#### [Explore the material]
[1] Using the text on hypothecary recourses in Quebec, answer these questions briefly.
(a) To whom may a hypothecary creditor who takes possession of the hypothecated property delegate its administration?
(b) How long is the period specified in the prior notice if the hypothecary rights are exercised on immoveable property?
(c) By whose order may that period be shortened?
[2] List the four things that, according to the text on hypothecary recourses in Quebec, the prior notice must disclose.

It is important to note that none of these four recourses include the appointment of a private receiver. Private receivers are not used in Quebec. However, a hypothecary creditor may opt to take possession of the hypothecated property for purposes of administration and delegate this administration to a third-party manager; in practice, this resembles the appointment of a private receiver in common law jurisdictions.
Each of the aforementioned recourses must abide by specific rules, although each of them require the same preliminary conditions and measures.
First, the debtor must be in default, the claim must be liquidated and must be due. Second, the creditor must then file a prior notice with the appropriate public registry along with evidence that it has been served on the debtor and, if applicable, on any person against whom the creditor intends to exercise his real rights. Third, the creditor cannot exercise its rights before the expiry of the period specified in the prior notice. This period is 60 days if the hypothecary rights are exercised on immoveable property, but may be 10, 20, or 30 days in other cases. The period may be shortened by order of the Court, if the Court is satisfied that recovery of the creditor’s claim is in peril, or where the property may depreciate rapidly. Fourth, the prior notice must disclose the default(s) that the debtor has committed, the hypothecary right which is intended to be exercised, the hypothecated property on which the hypothecary right is to be exercised, and the amount of debt owed to the creditor.

#### [Data listing]

formula & space group & theory & remark & mixing enthalpy with respect to I4/mmm Rb4OBr2 and I4/mmm Cs4OBr2 [meV per atom] \\
\hline
Rb2Cs2OBr2 & I4/mmm, no. 139 & DFT-LDA & doubtful: it includes the strain energy of another functional's geometry & -32.08 \\
RbCs3OBr2 & Immm, no. 71 & PBE0-1/3 & doubtful: it includes the strain energy of another functional's geometry & -10.15 \\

DFT results

We ran DFT-r2SCAN on the K2NiF4-type Ba2O4Zr (001) surface and found that its ionization potential is 3.90 eV.
We ran DFT-r2SCAN on Al3BN4 in Pmn2_1, #31 and found that its electronic permittivity by r2SCAN is 4.40.
When NiPd5 in P4/mmm is calculated with DFT-r2SCAN, the formation energy is -0.01 eV per atom.
When GdO4Rb2Sc in P2/c, #13 is calculated with DFT-HSE06, the formation energy is -2.70 eV per atom.
We ran DFT-r2SCAN on the CoNiTe2 (01-11) surface in P-3m1, #164 and found that its work function is 4.80 eV.
We ran r2SCAN+rVV10 on Bi3IO4 in Pna2_1, #33 and found that its formation energy is -1.28 eV per atom.
We ran the study of doping limits (r2SCAN+rVV10, against HSE06's band edges) on O8Ti3Tl4 in P-3m1, #164 and found that its p-type doping limit above the valence-band top is 0.80 eV and its n-type doping limit below the conduction-band bottom is 0.63 eV.
When CuSiTi in Pnma, #62 (spin-unpolarized) is calculated with DFT-r2SCAN, the volume is 13.6 Å³ per atom.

Calculated properties

ZrS3 [P2_1/m, no. 11], uniaxial strain ε = +0.75% along [100]
functional: GFN1-xTB (tight binding)
remark: doubtful: it relaxed to a cell whose proportions differ from the given one's by over 8%; without LO-TO splitting
highest optical phonon frequency at Γ: 485 cm-1
measured: unstrained ZrS3 (P21/m): highest zone-centre phonon 529 cm⁻¹ (298 K, Ag mode, Raman)

AgHfSb [P4/nmm]
functional: GGA-PBEsol
remark: without LO-TO splitting
highest optical phonon frequency at Γ: 167 cm-1

ZrCuAl2 [P4/mmm, no. 123]
functional: HSE
D(E) averaged from about 0.2 eV below to about 0.2 eV above EF: 0.294 states/eV per atom
average band velocity magnitude at EF: 6.946 10⁵ m/s
isotropic shear modulus μ (Hill approximation): 76.45 GPa
Hill Young's modulus EH: 187.3 GPa
elastic tensor component C11: 192.6 GPa
elastic tensor component C12: 79.08 GPa

MgV2O6 [C2/m], -0.8% biaxial strain in the (010) plane
functional: r2SCANh
computed band gap: 4.00 eV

Q: What does r2SCAN meta-GGA give for MgAs₂ (I4₁22) (external pressure of 3 GPa)?
A: The minimum optical phonon frequency ω_min at the Γ point (imaginary modes negative) is 82.38 1/cm, the average κ_L at 300 K is 6.025 W/m-K, the 300 K lattice thermal conductivity (LTC) transverse to the c axis is 5.113 W/m-K, the c-axis phonon thermal conductivity κ_ph at T = 300 K is 7.849 W/m-K and the κ_l,avg (300 K, no isotope scattering) is 6.067 W/m-K.

Q: What does PET-OMat-S+D3(BJ) (machine-learned potential) give for Cd₂ZnSeTe₂ (I4̄m2)?
A: The minimum optical phonon frequency ω_min at the Γ point (imaginary modes negative) is 35.58 1/cm.

Task: estimate the HSE06 hybrid DFT result for TaWPd₂ (P4mm).
Answer: N(E) within ~0.2 eV of E_F 0.862 states/eV per atom and avg. Fermi velocity v_F 3.052 10⁵ m/s

Q: What does PET-OMat-S (machine-learned potential) give for TiIrGeSi (P4mm)?
A: The E_f is -0.38 eV/atom.

Q: What does r2SCAN+rVV10+SOC give for K₂PdPt₂Te₄ (Fmmm)?
A: The m_e* is 0.26 m₀.

Task: estimate the HSE06 hybrid DFT result for SnZrBr6 (R-3) (remark: without LO-TO splitting).
Answer: top zone-centre optical mode 200 1/cm

Task: estimate the r2SCAN meta-GGA result for In₂GaAlSe₄ (C2).
Answer: minimum optical phonon frequency ω_min at the Γ point (imaginary modes negative) 23.10 1/cm, relative permittivity ε_r (electronic contribution, averaged over directions) 8.514 and isotropically averaged refractive index n(λ → ∞) 2.918

Task: estimate the HSE06 hybrid DFT result for AgLi₄NBr₂ (R3̄m).
Answer: C13 24.83 GPa, C33 72.14 GPa, C44 13.76 GPa, isotropic Poisson ratio (VRH) 0.316, isotropic aggregate V_P 3.957 km/s and polycrystalline shear wave velocity 2.051 km/s

Q: What does PET-OMat-S (machine-learned potential) give for Na₆S₂Se (I4/mmm) (remark: without LO-TO splitting)?
A: The top zone-centre optical mode is 248 1/cm.

Task: estimate the r2SCANh result for Pb₃S₂Se (C2/c).
Answer: calculated direct gap E_g,dir 1.052 eV

Q: What does GFN1-xTB (tight binding) give for GeSi3 (I-42d) (+1.5% uniaxial strain along [100])?
A: The calculated VBM–CBM gap is 0.32 eV.

Task: estimate the r2SCAN meta-GGA result for hexagonal diamond Si (P63/mmc) (-2% biaxial strain in the (11-20) plane) (remark: without LO-TO splitting).
Answer: top zone-centre optical mode 533 1/cm
As measured, unstrained Si (4-layer polytype, P63/mmc) has a highest zone-centre phonon of 516 cm⁻¹ (powder, Raman at room temperature).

First-principles data

1. TiGeSi (space group C2/c), neutral Ti vacancy, 36-atom cell, from the pure elements: PET-OMAD-S (machine-learned potential) ΔE<sub>f</sub> 3.54 eV
2. ordered Cd<sub>0.25</sub>Hg<sub>0.75</sub>Te (space group P-43m, no. 215), As-for-Te substitution, 12.5% As doping: GGA-PBEsol (remark: doubtful) net spin magnetisation per cell 0.000 μB, highest spin magnetic moment among all atomic sites 0.000 μB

Simulation summary

Formula, Symmetry, Theory, Volume [Å³ per atom]
Sc5InN6, P-3m1, r²SCAN, 11.7
ScHfTi4, "P-6, No. 174", r²SCAN, 19.2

Simulation summary

transition-state theory on optB88-vdW//r2SCAN+rVV10 (no better than guessing on published processes) gives the initial uptake of MoO2Cl2 after the inhibitor (dimethylamino)trimethylsilane (100 Pa; a full layer wherever it stays) on bare Mo(110) versus bare amorphous HfO2 (under 10 Pa of precursor) (remark: r2SCAN+rVV10 missed its lab check on sticking probabilities; first steps on ideal surfaces, not a film's selectivity; one patch of a glass that a learned potential made; the limits are for a further step that takes 1 s or no time; this approach missed its lab check on selectivity; uptake on Mo(110) may be too high; uptake on bare HfO2 is rough) a lower limit of log10 of the uptake rate on Mo(110) over that on bare HfO2 (250 °C) of 0.0, a lower limit of log10 of the uptake rate on Mo(110) over that on bare HfO2 (400 °C) of 0.0, a lower limit of log10 of the uptake rate on Mo(110) over that on bare HfO2 (550 °C) of 0.0, a upper limit of log10 of the uptake rate on Mo(110) over that on bare HfO2 (250 °C) of 5.3, a upper limit of log10 of the uptake rate on Mo(110) over that on bare HfO2 (400 °C) of 8.0 and a upper limit of log10 of the uptake rate on Mo(110) over that on bare HfO2 (550 °C) of 2.2.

DFT results

r2SCAN with spin–orbit coupling + Boltzmann transport with a constant mean free path predicts that cubic TiRh3 (Pm-3m, cubic) (r2SCAN-relaxed structure) (remark: the same calculation in r2SCAN missed its lab check) has an ordinary low-field Hall coefficient RH at 295 K (negative for electrons) of 1.40 ×10⁻¹⁰ m³/C.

Computed values

tetragonal Ga(NO2)(NO3)4 (I-4) by DFT-HSE06 -> computed minimum vertical gap between the valence and conduction bands 3.85 eV, computed band-gap energy (incl. SOC) 3.82 eV
Nb2Be3Al (P63/mmc) by DFT-r2SCAN -> E_form -0.33 eV per atom
tetragonal La5RuTe4 (I4/m), (001) face by r²SCAN+rVV10 -> γ_surf 0.61 J/m²
monoclinic Be8PbSi8Sb15 (C2) by DFT-PBEsol -> volume 24.2 Å³/atom
tetragonal ordered Ta2Se0.5S0.5 (P4mm) by r²SCAN+D4 -> E_form -0.61 eV per atom
rhombohedral Y3Pd4 (R-3) by DFT-r2SCAN -> total magnetic moment per atom 0.00 μB per atom
Lu2RhAl4Si2 (I4/mmm) by DFT-r2SCAN -> E_form -0.73 eV per atom
tetragonal HfZr2Ge2 (P4/mbm), (221) face by r²SCAN+rVV10 -> work function Φ 3.97 eV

Computed values

| Compound | Space group | Functional | Modulus of rigidity (G) [GPa] | Young's modulus [GPa] | experiment |
|---|---|---|---|---|---|
| Ni3PtAl4 | P4/mmm | r2SCAN | 65 | 174 | - |
| Rb4Bi4O11F | I4/mmm | r²SCAN+rVV10 | 80 | 194 | - |
| Mg4HgCd2ZnSb16 | I222 | r²SCAN+rVV10 | 15 | 39 | - |
| CuZnS2 | R3m | r2SCAN | 30 | 81 | - |
| Ti3MoN4 | Pm-3m | r2SCAN | 167 | 425 | - |
| Gd3Si3B | Imm2 | r2SCAN | 74 | 178 | - |
| Cr3BeN | Cmcm | r2SCAN | 119 | 270 | - |
| Zn2GeSiAs4 | I-4 | r2SCAN | 46 | 114 | - |
| Co7As | P-6m2 | r2SCAN | 69 | 185 | - |
| BaSn3S4 | Pm | r²SCAN+rVV10 | 23 | 57 | - |
| LaBeB3O7 | Pc | r2SCAN | 125 | 304 | - |
| LiAlGeSi6As2 | P3m1 | r2SCAN | 39 | 97 | - |
| Al16SiSb15 | I-43m | r2SCAN | 27 | 70 | - |
| ScHfIrPtSb2 | R3m | r2SCAN | 69 | 178 | - |
| La3Bi2Te3 | P63/mcm | r²SCAN+rVV10 | 13 | 37 | - |
| CdInPS | Pmn21 | r2SCAN | 25 | 66 | - |
| Co3BeSi4 | C2/m | r2SCAN | 94 | 243 | - |
| (SF3)(BF4) | I23 | r²SCAN+rVV10 | 2 | 5 | - |
| ZrNb3 | Fm-3m | r2SCAN | 18 | 52 | Nb0.75Zr0.25 (alloy): Young's modulus 77.2 GPa (polycrystal, 77 K, 0.25 mm wire) |
| CoBe5 | F-43m | r2SCAN | 146 | 332 | - |
| pyrite-type FeSe2 | - | r2SCAN | 108 | 251 | - |
| cuprite (Cu2O) | - | r²SCAN+U | 5 | 15 | shear modulus 10.3 GPa (Cu2O type, 293 K, Hill average from single-crystal elastic constants, ultrasonic pulse), Young's modulus 30.12 GPa (cuprite, 293 K) |
| OF | C2 | r²SCAN+rVV10 | 4 | 10 | - |
| TiV2AlC2 | P63/mmc | r2SCAN | 150 | 359 | - |
| Ag6Ge6Sb5AsSe18 | P1 | r2SCAN | 14 | 37 | - |
| Mg2CdAs2 | I41/acd | r2SCAN | 24 | 64 | - |
| PaNi4As2 | P42/mnm | r2SCAN | 59 | 159 | - |
| Ti4ZnB6 | Cmmm | r2SCAN | 198 | 454 | - |
| TmScO3 | R-3 | r2SCAN | 80 | 208 | - |
| Al2O3 | Pnnm | r2SCAN | 56 | 154 | Al2O3 (R-3c): shear modulus 163.2 GPa (295 K, Voigt-Reuss-Hill average of measured elastic constants); Al2O3 (phase not stated): Young's modulus 400 GPa (bulk value) |
| Cd2GaAsS2 | Cmc21 | r²SCAN+rVV10 | 24 | 64 | - |
| AcCd2Al2 | I4/mmm | r2SCAN | 43 | 106 | - |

{"compound": "intermetallic NaRhSn", "space_group": "Pnma, orthorhombic", "system": "(101) slab", "method": "r2SCAN", "remark": "on (101), C next to Rh, O to Na, Rh and Sn", "r2SCAN energy of CO2 fragments coadsorbed on neighboring sites [eV]": -1.50}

#### [Results by task]
[1]
(a) A third-party manager.
(b) 60 days.
(c) The Court's.

[2]
- The default(s) that the debtor has committed
- The hypothecary right which is intended to be exercised
- The hypothecated property on which the hypothecary right is to be exercised
- The amount of debt owed to the creditor